Another big success for the European Series is the amount of money they are paying many of their fighters on the roster. A significant number of athletes from the continent who signed for Bellator over the year made it known they were able to leave other jobs in order to pursue their mixed martial arts dream full time. Everyone likes to see fighters get paid as much money as possible so it’s been great to see athletes fully invest in themselves without having to worry about financial hardship. To add to this, by using crossover stars like Aaron Chalmers and more recently, James Haskell, Bellator Europe will draw more eyes to their product rather than just having the average MMA fans tuning in. To try and grow the brand in Europe by expanding the fan-base further, this approach is really important although MMA purists may disapprove of the strategy.
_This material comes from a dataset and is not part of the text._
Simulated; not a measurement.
{"formula": "Y2AuSi3", "space_group": "Fmmm", "property": "orbital make-up of the electronic states", "method": {"name": "r²SCAN, with Löwdin's projections of the states", "program": "our DFT code", "known_error": "In our tests on 61 crystals, our DFT code and VASP agreed within 0.05 eV on a centre and 1 point on a share nine times in ten, but another choice of orbitals often changes a share by 10 to 60% of itself, and typically moves a centre by 0.1 eV, or by 0.3 for an early metal's d and 0.7 for a metal's p."}, "notes": ["Our DFT code projects the states on free atoms' orbitals, made orthogonal by Löwdin's method, and our own script averages over energy, so counts and shares are approximate.", "A shell's centre is the mean energy of the middle 80% of its filled states, over all its element's atoms, and its marks are the means around their 10% and 90% points. Its count includes its share of the bonds, so a formally empty shell has one too.", "Energies are from the Fermi level, and states are counted down to −12 eV, or −17 for Y 4d and Si 3p. A shell may have gaps between its marks, so its centre is a mean and needn't be a level. Weight in a distant band can pull a mark far out, and the centre too.", "Densities of states are of both spins, and are converged to about 5%, except beside narrow peaks and in dips. Those at the Fermi level are averaged over about 0.1 eV, so beside a steep edge they take in its tail.", "The rest of the states lies in shells that aren't named, such as most elements' outer s, or in no orbital, as between the atoms. Most metals' empty p shells aren't projected on, so their neighbours' counts and shares take in part of that weight.", "The d shell of Y is wide enough to take in part of the neighbours' states, so its weight in the filled states and at the Fermi level can be too high.", "These states are calculated without spin–orbit coupling, which would split Au 5d."], "structure": {"cell": {"a": 8.143, "b": 8.267, "c": 14.129}, "sites": [["Y", "8f", 0.25, 0.25, 0.25], ["Y", "8h", 0, 0.2433, 0], ["Au", "8i", 0, 0, 0.3331], ["Si", "8i", 0, 0, 0.1639], ["Si", "16n", 0.247, 0, 0.082]], "relaxed_in": "r²SCAN", "starting_structure": "a calculated one from the Open Quantum Materials Database"}, "values": {"filled_shells": {"Y 4d": {"electrons_per_atom": 2.2, "centre_eV": -2.74, "lower_mark_eV": -8.2, "upper_mark_eV": -0.4}, "Au 5d": {"electrons_per_atom": 9.5, "centre_eV": -6.31, "lower_mark_eV": -7.7, "upper_mark_eV": -4.6}, "Si 3p": {"electrons_per_atom": 3.1, "centre_eV": -4.14, "lower_mark_eV": -8.3, "upper_mark_eV": -1.6}}, "states_at_the_fermi_level_per_eV_per_atom": 0.32, "mean_states_per_eV_per_atom_in_ranges_from_the_fermi_level": {"−1.5 to 0 eV": 0.3, "−0.3 to 0 eV": 0.25, "0 to 0.3 eV": 0.32, "0 to 1.5 eV": 0.4}, "shares_at_the_fermi_level_percent": {"Y 4d": 68, "Si 3p": 15, "Au 5d": 4, "the rest": 13}, "states_at_the_fermi_level_per_eV_per_atom_of_its_element": {"Y 4d": 0.65, "Au 5d": 0.077, "Si 3p": 0.094}}, "ground_state": {"method": "r²SCAN", "program": "our DFT code", "energy_above_hull_meV_per_atom": 0, "magnetic_order": "none"}, "notes_on_the_results": {"notes": ["Within 1.5 eV of the Fermi level the density of states, per eV and atom and averaged over about 0.1 eV, is highest (0.66) at +1.40 eV. Within 1.5 eV of the Fermi level it is lowest (0.13) at +0.60 eV."]}, "run_times": {"this_property": ["Our DFT code, r²SCAN single point with density of states (12 atoms, 7×7×7 k-mesh, 12×12×12 k-mesh for the density of states): 34 s on 16 vCPUs (AMD EPYC)."]}}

Despite a strong year on the whole, there are still some issues that need ironing out for Bellator Europe to really flourish. One of the fans’ biggest areas of contention during last year was the inability to watch certain, important fights live. This scenario was always the case when European Series shows were coupled with standard, numbered Bellator events on the same evening. For example, during the London show in June, the Fabian Edwards v Jonathan Bosuku and Mike Shipman v Costello van Steenis fights weren’t broadcast anywhere on the night which caused mass annoyance. There is no excuse for the company not allowing fans to watch some of the hottest prospects in Bellator live - as simple as that. It is essential that this isn’t repeated again.

Other areas for improvement include some of the personnel Bellator Europe have as part of their production in terms of on-screen personalities. Aidan Power, who heads up the analyst desk, has definitely improved and appears more comfortable compared to when he started, but isn’t as slick as presenters in other promotions yet. Paul Daley has come across quite well when discussing and analyzing the action, but the commentary team of Dave Farrar and Josh Thomson could be improved on due to lack of MMA knowledge and difficulty giving concise information, respectively. These are areas that could definitely be tweaked to improve the overall quality of the broadcast.

Finally, one of the downsides of building such a large stable of fighters is the number of fights that need to take place in order to showcase them all. This has led to European Series cards often being overcrowded with as many as 19 fights. Fan interest both online and in arena is almost impossible to sustain for around seven hours straight - it’s just too much. Hopefully this can be reviewed going forward, especially with the increased number of cards next year, so that anticipation can build and peak during the main card rather than risk it petering out.

Overall, it’s been a successful inaugural year for Bellator Europe with some impressive landmarks achieved. An increased number of organisations looking to stage shows across Europe is healthy and raises the standards of everyone involved in the business on the continent. The European Series will expand to new territories this coming year, with Stockholm and Amsterdam heavily rumoured, and the debut of international rugby star, James Haskell, will garner mainstream headlines. During 2020, the number of shows being promoted by Bellator in Europe will edge further towards ten and it will be interesting to see how the brand grows in the territory. Scott Coker has revealed that his goal for the European Series is to be self-sufficient and sustainable as its own business under the Bellator umbrella. That appears to be a long way in the future at this time but the company will be looking to make strides towards that over the next 12 months.